I'll catch ya on the flip side.

Wednesday, September 16, 2009

The Spaghetti Monster Event

That's right. If you're reading this, you may be asking, "What in all of God's beautiful green grassed,
cow grazed,
hay manufactured,
agriculture industry stimulating,
91% ORGANIC (still, surprisingly),
globally warming earth is the

Spaghetti Monster Incident?*

In point of fact, that is EXACTLY what I am wondering.

So, this marks the kickoff of the first, yes, FIRST!

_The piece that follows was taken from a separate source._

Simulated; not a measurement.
{"formula": "Ba4Ru3O10", "space_group": "Cmce", "property": "relaxed structure and ground state", "method": {"name": "vdW-DF-cx", "program": "VASP 6.6.1", "in_general": "The crystal is relaxed with density functional theory in VASP, a plane-wave PAW code, using vdW-DF-cx, a nonlocal van der Waals functional, with spin. DFT starts from a learned potential's guess (PET-MAD or PET-OMat) where that lies near the starting structure, and from the starting structure too where the guess goes far. A few collinear magnetic orders are tried wherever a moment survives, and the relaxation keeps the starting symmetry unless such an order lowers it. All this is at 0 K, for perfectly ordered crystals, without zero-point energy, spin–orbit coupling or a Hubbard U. VASP gives the energies, forces and stresses, and our own optimiser moves the atoms and the cell, with the stress corrected for the finite cutoff.", "caveats": ["The ground state's runs didn't search the filling of the open d or f shell, so a state of lower energy, perhaps with a gap, may have been missed."]}, "values": {"volume_Å3_per_atom": 14.43, "density_g_per_cm3": 6.85, "formation_energy_eV_per_atom": -2.083, "band_gap_eV": 0.0, "magnetic_order": "antiferromagnetic", "net_spin_moment_μB_per_formula_unit": 0.0, "largest_atomic_spin_moment_μB": 0.69}, "structure": {"cell": {"a": 5.721, "b": 13.212, "c": 12.982}, "sites": [["Ba", "8f", 0, 0.0351, 0.3619], ["Ba", "8f", 0, 0.2382, 0.111], ["Ru", "4a", 0, 0, 0], ["Ru", "8f", 0, 0.1247, 0.8502], ["O", "8e", 0.25, 0.3758, 0.25], ["O", "8f", 0, 0.0346, 0.1536], ["O", "8f", 0, 0.2293, 0.3544], ["O", "16g", 0.2307, 0.1114, 0.9658]], "relaxed_in": "vdW-DF-cx", "starting_structure": "a calculated one from the Materials Project", "before_relaxation": {"space_group": "Cmce", "cell": {"a": 5.823, "b": 13.325, "c": 13.107}, "sites": [["Ba", "8f", 0, 0.0352, 0.3616], ["Ba", "8f", 0, 0.2403, 0.1118], ["Ru", "4a", 0, 0, 0], ["Ru", "8f", 0, 0.1233, 0.8515], ["O", "8e", 0.25, 0.3796, 0.25], ["O", "8f", 0, 0.034, 0.1518], ["O", "8f", 0, 0.2334, 0.353], ["O", "16g", 0.2308, 0.1099, 0.9651]]}}, "notes_on_the_results": {"notes": ["Relaxed Ba₄Ru₃O₁₀: space group Cmce, 34 atoms in the primitive cell, 14.43 Å³ per atom, 6.85 g/cm³", "Neighbours: Ba1 has 10 O at 2.57 to 2.93 Å. Ba2 has 10 O at 2.71 to 3.16 Å [1 more O at 3.36 Å]. Ru1 has 6 O (4 at 2.03 and 2 at 2.05 Å) and 2 Ru at 2.55 Å [RuO₆ octahedron, angles 81 to 99°]. Ru2 has 6 O (3 at 1.93, 2 at 2.01 and 1 at 2.11 Å) and 1 Ru at 2.55 Å [RuO₆ octahedron, angles 82 to 95°]. O1 has 2 Ru at 1.93 Å (180° apart) and 4 Ba at 2.93 Å. O2 and O4 have 2 Ru at 2.01 to 2.11 Å (76 to 78° apart) and 4 Ba at 2.70 to 2.90 Å. O3 has 1 Ru at 1.93 Å and 4 Ba (1 at 2.57, 2 at 2.90 and 1 at 3.16 Å). The shortest Ba–Ru distance is 3.41 Å and Ba–Ba 3.70 Å.", "Formation energy: −2.083 eV per atom, from bcc Ba (space group Im-3m), hcp Ru (space group P6_3/mmc) and O₂ molecules.", "Magnetism: antiferromagnetic, with no net moment. Spins are opposed in all of the Ru2–Ru2 pairs at 3.87 Å and in all at 5.10 Å. The spins form alternating (001) layers, 2.6 to 3.9 Å apart. The pairs that O bridges at over 140° are Ru–O–Ru at 3.87 Å (180°), all opposed. The moments within atomic spheres, whose radii are about 0.4 of each atom's shortest bond and so grow with it, are Ru2 ±0.69, O2 ±0.04, O3 ±0.12, O4 ±0.05 μB.", "This is the lowest state found from eight collinear starts. On the structure relaxed from parallel spins, rougher runs with fewer k-points give the states these energies in meV per magnetic atom, by the share of Ru2–Ru2 pairs that are opposed: this order (all at 3.86 Å, all at 5.09 Å and all at 5.87 Å), −7.7; parallel (0.5 μB on Ru), 0; none at 3.86 Å, all at 5.09 Å and all at 5.87 Å (0.5 μB on Ru), +6.4; all at 3.86 Å, none at 5.09 Å and all at 5.87 Å (0.4 μB on Ru), +9.1. With each relaxed and with the full k-points, this state lies 15.6 meV per magnetic atom below parallel spins. The list leaves out further states, from +11.6 up. The atoms that count as magnetic here are 2/3 of the Ru.", "Band gap (vdW-DF-cx): none, or under 0.05 eV, as the valence and conduction bands touch or nearly do. The density of states at the Fermi level, averaged over about 0.1 eV, is 0.32 per eV per atom."]}, "run_times": {"this_calculation": ["The learned potential PET-MAD, first guess at the structure, which DFT may not use (34 atoms): 12 s on 4 vCPUs (AMD EPYC).", "VASP, vdW-DF-cx single point, 11 runs: from 3.3 min (34 atoms, 24 k-points, light settings) to 27 min (68 atoms, 12 k-points, spin-polarised, light settings) on 32 vCPUs, summing to 1.7 h.", "The learned potential PET-OMat, finite-difference Hessian to precondition DFT's relaxation, 2 runs (34 atoms): 14 to 16 s each on 4 vCPUs (AMD EPYC).", "VASP, vdW-DF-cx relaxation, 2 runs (34 atoms, 48 k-points, spin-polarised): 34 min (4 steps) and 49 min (5 steps) on 32 vCPUs (AMD EPYC).", "VASP, vdW-DF-cx single point with band energies (34 atoms, 120 k-points, bands at 128 k-points, spin-polarised): 78 min on 32 vCPUs (AMD EPYC).", "Together these used 142 vCPU-hours."]}}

Contest on my blog. Guess what? You could win a fantastically amazing prize by coming up with the best answer to this burning question!†

Here are the Rules:

1) Post it as a comment to this blog.
2) You can use any quote I've ever made.
3) You must allow me to post the winning and runner up guess on my main blog.
4) You have to be cool.
5) You must use a keyboard to type the answer.
6) Number four is not a rule, just a suggestion.
7) Scratch #4 and #6.




*No purchase necessary. Some restrictions may apply. Applicant subject to boredom due to constantly reading fine print. Come to think of it, what is a spaghetti monster?

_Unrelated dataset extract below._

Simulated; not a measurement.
{"material": "Pt in Ag at 450 K", "family": "solutes at the grain boundaries of a chip's metals", "design": {"metal": "Ag", "solute": "Pt", "kelvin": 450}, "subject": "A solute's segregation to high-angle grain boundaries of a metal", "method": "The DFT code: r²SCAN with PAW at 420 eV and Gaussian smearing of 0.2 eV, extrapolated to none, with spin where the host is Ni, and a starting spin on solutes that may keep one. One solute lies in a cube of 108 atoms, or at one of three high-angle boundaries in a periodic bicrystal of 88 to 100. The learned potential PET-OMat (or PET-MAD, for O and F in Ni) picks up to four sites at each, and DFT relaxes them. The boundaries' widths, the harmonic vibrations and the thermal expansion come from such a potential. White and Coghlan's isotherm combines the sites. Each energy is corrected, from DFT's stress, for the strain that the cell would release if the grain could swell or the boundary widen. The boundary's stiffness is the potential's.", "check_against_measurements": {"summary": "Fourteen pairs, eleven in Cu or Ni and one each in Al, Pt and Nb, were compared with tracer diffusion, Auger spectra, microanalysis and boundary energies (among them Divinski and co-workers' on Ag, Bi, Ge and Ni in Cu), whose methods can differ by 0.3 eV, and by 0.9 for Fe in Cu. The change between two solutes, which was tested only in Cu and Ni, was 0.28 eV off, against 0.46 for predicting no change (in Cu alone, 0.27 against 0.34), with 17 of 18 large changes in the right direction, and our values were on average 0.2 eV too strong, and up to 0.5, or 0.7 for Co in Nb, a metal that isn't offered because one of our boundaries in it is unsound. The measured values were about 0.6 of ours, so the error grows with the strength, and none stronger than −1.1 eV was checked outside Fe. In Fe, which isn't offered, ten pairs did worse than predicting no change (0.55 against 0.35). Six more pairs, whose measurements are probably only bounds, came out 0.2 to 0.7 eV stronger than those, and nothing checks a solute in Ag, the deepest site or the added volume. The clean boundaries' energies, which the reports print, failed a check against hot metals (0.92 J/m² in Cu, against 0.63).", "properties": {"free energy of segregation to the boundaries": {"bar": "missed, with an error in a change of 0.28 eV on the fourteen pairs that we picked after seeing the measurements and before calculating, which is just at the bar and beats the 0.46 of predicting no change, and of 0.47 eV, with 12 of 18 large changes in the right direction, under the rules as first written, where predicting no change gives 0.39", "least_change_taken_as_resolved": "0.55 eV"}}, "failed": {"a clean boundary's energy": "an error in a change of 0.60 in the logarithm, against a bar of 0.30 and 0.50 for predicting no change"}}, "limits": "Three ordered boundaries stand for a polycrystal's. The sites fill independently, so solutes neither attract nor repel one another, beyond their own images 7 to 10 Å away. Whether the solute would dissolve or precipitate isn't tested. A site is set aside if the boundary rebuilds around it and stays so without the solute. In the small cell one grain can slide about 1 Å towards a solute. Such sites are kept, and their number is rough. A solute with no preference comes out near −0.05 eV, since the sites that are counted can make several monolayers. A solute with spin starts from one state in each cell, and no lower one is sought. In test cells of non-magnetic metals, of which only Cu's had a grain boundary, other starts lowered none by more than 0.13 eV, except Co in Au (0.7 eV).", "values": [{"property": "volume that one dissolved atom adds", "value": -2.991, "unit": "Å³"}, {"property": "free energy of segregation to the boundaries", "value": -0.021, "unit": "eV"}, {"property": "segregation energy at the deepest site that was calculated", "value": -0.03, "unit": "eV"}], "free_energy_of_segregation_eV_by_kelvin": {"400": -0.019, "500": -0.024, "600": -0.03, "700": -0.037, "800": -0.046, "900": -0.058}, "report": "Ag is fcc here, with a = 4.105 Å and a bulk modulus of 102 GPa.\nIn the grain, Pt (in place of one Ag, 12 neighbours at 2.88 Å and the next at 4.12) changes the volume by -2.99 Å³, or -17% of one Ag atom's. The learned potential PET-OMat relaxed that cell, and r²SCAN's forces on it were too small to ask for a further step.\nThe energy to move one Pt from the grain to each site, without vibrations, so that a negative one attracts it. The learned potential PET-OMat picked and first relaxed these sites, and r²SCAN in the DFT code relaxed them further wherever its forces asked for that. A site's number names a place in that clean boundary, and is the same for every solute in this metal. Its count can take in other sites that are nearly alike.\n  Σ5(210) tilt, clean 0.58 J/m² at 0 K:\n    -0.01 eV, counted as 10.6 sites/nm² (in place of one Ag, 0.0 Å from site 5, with like sites only 2.87 Å apart, 12 neighbours at 2.75–2.96 Å and the next at 4.06)\n    +0.05 eV, counted as 10.6 sites/nm² (in place of one Ag, 0.0 Å from site 4, 12 neighbours at 2.78–3.03 Å and the next at 4.02)\n    +0.09 eV, counted as 10.6 sites/nm² (in place of one Ag, 0.1 Å from site 1, with like sites only 2.62 Å apart, 10 neighbours at 2.61–3.08 Å and the next at 3.90)\n    +0.16 eV, counted as 5.3 sites/nm² (interstitial, 11 neighbours at 2.62–3.33 Å and the next at 4.11)\n  Σ9(221) tilt, clean 0.45 J/m² at 0 K:\n    -0.03 eV, counted as 11.9 sites/nm² (in place of one Ag, 0.0 Å from site 8, with like sites only 2.90 Å apart, 12 neighbours at 2.80–2.89 Å and the next at 4.06)\n    +0.01 eV, counted as 7.9 sites/nm² (in place of one Ag, 0.0 Å from site 1, with like sites only 2.90 Å apart, 10 neighbours at 2.70–2.89 Å and the next at 4.01)\n    +0.02 eV, counted as 7.9 sites/nm² (in place of one Ag, 0.1 Å from site 7, with like sites only 2.90 Å apart, 11 neighbours at 2.82–2.90 Å and the next at 4.06)\n  Σ5(100) twist, clean 0.47 J/m² at 0 K:\n    +0.00 eV, counted as 19.0 sites/nm² (in place of one Ag, 0.0 Å from site 4, 12 neighbours at 2.84–2.90 Å and the next at 4.07)\n    +0.02 eV, counted as 4.7 sites/nm² (in place of one Ag, 0.0 Å from site 3, with like sites only 2.85 Å apart, 12 neighbours at 2.82–2.99 Å and the next at 4.06)\n    +0.09 eV, counted as 19.0 sites/nm² (in place of one Ag, 0.1 Å from site 1, with like sites only 2.71 Å apart, 10 neighbours at 2.68–2.96 Å and the next at 3.84)\n    +0.53 eV, counted as 4.7 sites/nm² (interstitial, with the grains slid, 9 neighbours at 2.63–2.85 Å and the next at 3.34)\nTo the three boundaries together, at 450 K and a quarter of a monolayer, the free energy of segregation is -0.02 eV. It would be -0.03 without the vibrations and thermal expansion, which are the learned potential's, on the structures that it relaxed.", "cells": [{"cell": "clean grain", "dft_version": "0.2.0", "k_mesh": [6, 6, 6], "energy_eV": -821225.5032094361, "stress_GPa": [[0.0319, -0.0, 0.0], [-0.0, 0.0319, -0.0], [0.0, -0.0, 0.0319]], "total_site_moment_bohr_magnetons": 0.0, "start_made_by": "the ideal lattice", "start_angstrom": {"symbols": ["Ag", "Ag", "Ag", "Ag", "Ag", "Ag", "Ag", "Ag", "Ag", "Ag", "Ag", "Ag", "Ag", "Ag", "Ag", "Ag", "Ag", "Ag", "Ag", "Ag", "Ag", "Ag", "Ag", "Ag", "Ag", "Ag", "Ag", "Ag", "Ag", "Ag", "Ag", "Ag", "Ag", "Ag", "Ag", "Ag", "Ag", "Ag", "Ag", "Ag", "Ag", "Ag", "Ag", "Ag", "Ag", "Ag", "Ag", "Ag", "Ag", "Ag", "Ag", "Ag", "Ag", "Ag", "Ag", "Ag", "Ag", "Ag", "Ag", "Ag", "Ag", "Ag", "Ag", "Ag", "Ag", "Ag", "Ag", "Ag", "Ag", "Ag", "Ag", "Ag", "Ag", "Ag", "Ag", "Ag", "Ag", "Ag", "Ag", "Ag", "Ag", "Ag", "Ag", "Ag", "Ag", "Ag", "Ag", "Ag", "Ag", "Ag", "Ag", "Ag", "Ag", "Ag", "Ag", "Ag", "Ag", "Ag", "Ag", "Ag", "Ag", "Ag", "Ag", "Ag", "Ag", "Ag", "Ag", "Ag"], "cell": [[12.3144, 0.0, 0.0], [0.0, 12.3144, 0.0], [0.0, 0.0, 12.3144]], "positions": [[0.0, 0.0, 0.0], [0.0, 2.0524, 2.0524], [2.0524, 0.0, 2.0524], [2.0524, 2.0524, 0.0], [0.0, 0.0, 4.1048], [0.0, 2.0524, 6.1572], [2.0524, 0.0, 6.1572], [2.0524, 2.0524, 4.1048], [0.0, 0.0, 8.2096], [0.0, 2.0524, 10.262], [2.0524, 0.0, 10.262], [2.0524, 2.0524, 8.2096], [0.0, 4.1048, 0.0], [0.0, 6.1572, 2.0524], [2.0524, 4.1048, 2.0524], [2.0524, 6.1572, 0.0], [0.0, 4.1048, 4.1048], [0.0, 6.1572, 6.1572], [2.0524, 4.1048, 6.1572], [2.0524, 6.1572, 4.1048], [0.0, 4.1048, 8.2096], [0.0, 6.1572, 10.262], [2.0524, 4.1048, 10.262], [2.0524, 6.1572, 8.2096], [0.0, 8.2096, 0.0], [0.0, 10.262, 2.0524],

†Prize may not be cool. There may be no prize. If you are the only one who enters, BOOYAH! Someone's actually reading this.

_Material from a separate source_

RPBE, though it's unlimited at a lower temperature. Only thresholds tell the two apart, so it may still rise in step with the dose. Near or below the simulated amounts of N* and O*, DFT's layers rebuild the face or react, so their saturation is unsure, and a real face may go on reacting.", "rev-vdW-DF2": 0.0, "r²SCAN+rVV10": 0.0, "optB88-vdW": 0.0, "RPBE": 0.0}, {"member": "Co(EtCp)2", "note": "The precursor's carbon has no sink in the model's main runs, so any that stays shuts the face, and limits the growth by assumption. A lack of deposition by the precursor alone, or a window's upper end, is therefore no sign that it's stable. In the other limit, if its carbon can also become graphite with no barrier, which may be too easy, the precursor alone first goes on depositing at 550 °C in rev-vdW-DF2. Only bare C atoms and chains become graphite, so any other fragments can jam the face, and delay that by over 100 K.", "rev-vdW-DF2": 0.0, "r²SCAN+rVV10": 0.0, "optB88-vdW": 0.0, "RPBE": 0.0}, {"member": "Co(Me-amd)2", "note": "The precursor's carbon has no sink in the model's main runs, so any that stays shuts the face, and limits the growth by assumption. A lack of deposition by the precursor alone, or a window's upper end, is therefore no sign that it's stable. In the other limit, if its carbon can also become graphite with no barrier, which may be too easy, the precursor alone first goes on depositing at 150 °C in rev-vdW-DF2. Only bare C atoms and chains become graphite, so any other fragments can jam the face, and delay that by over 100 K. Each functional takes free Co(Me-amd)2 at its own lowest spin, with 1 unpaired electron in rev-vdW-DF2, but 3 in r²SCAN+rVV10. On the face they all began from rev-vdW-DF2's spin, so one that favours another may bind it too weakly, by up to several tenths of an eV.", "rev-vdW-DF2": 0.0, "r²SCAN+rVV10": 0.0, "optB88-vdW": 0.0, "RPBE": 0.0}, {"member": "Co(acac)2", "note": "The precursor's carbon has no sink in the model's main runs, so any that stays shuts the face, and limits the growth by assumption. A lack of deposition by the precursor alone, or a window's upper end, is therefore no sign that it's stable. In the other limit, if its carbon can also become graphite with no barrier, which may be too easy, the precursor alone first goes on depositing at 625 °C in rev-vdW-DF2. Only bare C atoms and chains become graphite, so any other fragments can jam the face, and delay that by over 100 K. Each functional takes free Co(acac)2 at its own lowest spin, with 1 unpaired electron in rev-vdW-DF2, but 3 in r²SCAN+rVV10. On the face they all began from rev-vdW-DF2's spin, so one that favours another may bind it too weakly, by up to several tenths of an eV.", "rev-vdW-DF2": 0.0, "r²SCAN+rVV10": 0.0, "optB88-vdW": 0.0, "RPBE": 0.0}, {"member": "Co(acac)3", "note": "The precursor's carbon has no sink in the model's main runs, so any that stays shuts the face, and limits the growth by assumption. A lack of deposition by the precursor alone, or a window's upper end, is therefore no sign that it's stable. In the other limit, if its carbon can also become graphite with no barrier, which may be too easy, the precursor alone first goes on depositing at 550 °C in rev-vdW-DF2. Only bare C atoms and chains become graphite, so any other fragments can jam the face, and delay that by over 100 K.", "rev-vdW-DF2": 0.0, "r²SCAN+rVV10": 0.0, "optB88-vdW": 0.0, "RPBE": 0.0}, {"member": "Co(iPr-amd)2", "note": "As the precursor lands, a ligand already lets go of much of its hold on the metal, so its binding includes that, and its first barriers aren't those of the whole molecule. Whether a search finds such a form is partly chance, and can make similar precursors' binding differ by over 2 eV. The precursor's carbon has no sink in the model's main runs, so any that stays shuts the face, and limits the growth by assumption. A lack of deposition by the precursor alone, or a window's upper end, is therefore no sign that it's stable. In the other limit, if its carbon can also become graphite with no barrier, which may be too easy, the precursor alone first goes on depositing at 475 °C in rev-vdW-DF2. Only bare C atoms and chains become graphite, so any other fragments can jam the face, and delay that by over 100 K. Each functional takes free Co(iPr-amd)2 at its own lowest spin, with 1 unpaired electron in rev-vdW-DF2, but 3 in r²SCAN+rVV10 and 3 in RPBE. On the face they all began from rev-vdW-DF2's spin, so one that favours another may bind it too weakly, by up to several tenths of an eV.", "rev-vdW-DF2": 0.0, "r²SCAN+rVV10": 0.0, "optB88-vdW": 0.0, "RPBE": 0.0}, {"member": "Co(iPr-dad)2", "note": "The precursor's carbon has no sink in the model's main runs, so any that stays shuts the face, and limits the growth by assumption. A lack of deposition by the precursor alone, or a window's upper end, is therefore no sign that it's stable. In the other limit, if its carbon can also become graphite with no barrier, which may be too easy, the precursor alone first goes on depositing at 450 °C in rev-vdW-DF2. Only bare C atoms and chains become graphite, so any other fragments can jam the face, and delay that by over 100 K.", "rev-vdW-DF2": 0.0, "r²SCAN+rVV10": 0.0, "optB88-vdW": 0.0, "RPBE": 0.0}, {"member": "Co2(CO)8", "note": "Any metal from the precursor by itself grows at this compound face's rates, though it would soon cover the face, so such growth may be false. The precursor's carbon has no sink in the model's main runs, so any that stays shuts the face, and limits the growth by assumption. A lack of deposition by the precursor alone, or a window's upper end, is therefore no sign that it's stable. In the other limit, if its carbon can also become graphite with no barrier, which may be too easy, the precursor alone first goes on depositing at 50 °C in rev-vdW-DF2. Only bare C atoms and chains become graphite, so any other fragments can jam the face, and delay that by over 100 K.", "rev-vdW-DF2": 0.0, "r²SCAN+rVV10": 0.0, "optB88-vdW": 0.0, "RPBE": 0.0}, {"member": "CoCl2", "note": "With shared crowding, 0 K. At 150 °C rev-vdW-DF2 favours solid C after Al(C2H5)3, by 0.85 eV an atom. The model keeps such atoms on top, for another dose to remove, so a real film may be less pure, or that solid. Any metal from the precursor by itself grows at this compound face's rates, though it would soon cover the face, so such growth may be false. AlCl3 leaves as fast as its vapour pressure in the model allows at 50 to 75 °C in r²SCAN+rVV10. That rate is an upper bound, and the pressure can be several powers of ten off, so any etching, onset or end of growth there is unsure. In rev-vdW-DF2 CoCl2's dose is over 10,000 times its vapour pressure at 50 to 225 °C, so it would probably just condense there. The model doesn't let it, so any growth there may be false. At 50 °C in r²SCAN+rVV10; 350 to 375 °C in RPBE the cycles don't settle, but swing, and their mean is given. Such swings need the model's uniform layer, and may not be real. In rev-vdW-DF2 at 125 to 400 °C a dose converts or removes nearly all of the main solid in the one layer within reach, so with a deeper reach it might go on.", "rev-vdW-DF2": 25.0, "r²SCAN+rVV10": 0.0, "optB88-vdW": 0.0, "RPBE": 0.0}, {"member": "CoCp(CO)2", "note": "The precursor's carbon has no sink in the model's main runs, so any that stays shuts the face, and limits the growth by assumption. A lack of deposition by the precursor alone, or a window's upper end, is therefore no sign that it's stable. In the other limit, if its carbon can also become graphite with no barrier, which may be too easy, the precursor alone first goes on depositing at 350 °C in rev-vdW-DF2. Only bare C atoms and chains become graphite, so any other fragments can jam the face, and delay that by over 100 K.", "rev-vdW-DF2": 0.0, "r²SCAN+rVV10": 0.0, "optB88-vdW": 0.0, "RPBE": 0.0}, {"member": "CoCp2", "note": "The precursor's carbon has no sink in the model's main runs, so any that stays shuts the face, and limits the growth by assumption. A lack of deposition by the precursor alone, or a window's upper end, is therefore no sign that it's stable. In the other limit, if its carbon can also become graphite with no barrier, which may be too easy, the precursor alone first goes on depositing at 325 °C in rev-vdW-DF2. Only bare C atoms and chains become graphite, so any other fragments can jam the face, and delay that by over 100 K.", "rev-vdW-DF2": 0.0, "r²SCAN+rVV10": 0.0, "optB88-vdW": 0.0, "RPBE": 0.0}, {"member": "CoH(PF3)4", "note": "Any metal from the precursor by itself grows at this compound face's rates, though it would soon cover the face, so such growth may be false. AlF leaves as fast as its vapour pressure in the model allows at 275 °C in rev-vdW-DF2; 250 °C in optB88-vdW. That rate is an upper bound, and the pressure can be several powers of ten off, so any etching, onset or end of growth there is unsure.", "rev-vdW-DF2": 0.0, "r²SCAN+rVV10": 0.0, "optB88-vdW": 0.0, "RPBE": 0.0}], "agreement": {"margin": 25.0, "all methods but RPBE": {"on_each_member's_sign": {"agree": 0, "disagree": 0, "too_close_to_tell": 13}, "on_each_pair's_order":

Friday, September 11, 2009

Sharif Don't Like It?

Nah nah nah... Rocking the Casbah! Rockin' the Casbah!

Nah nah nah nah... nah nah nah nah... Hey hey hey, goodbye.

Nah nah nah...? What's with these "nah's"?

Today is Classic Rock day. Aerosmith and The Clash and Poison and all them goodies.

Yeah. So that pretty much concludes today's blog. Yep. Sorry. Maybe I'll feel bad and write something good later.

Thursday, September 10, 2009

Ramen is a Miracle Food

It is. You know it is. Really, just take my word for it.

If you've never eaten it, go buy some. They're like 15 cents a piece. Not on sale. Also, if you've never eaten it, where in God's beautiful green grassed, cow grazed, hay manufactured, agriculture industry stimulating, 91% organic (still, surprisingly), climate changing world do you live?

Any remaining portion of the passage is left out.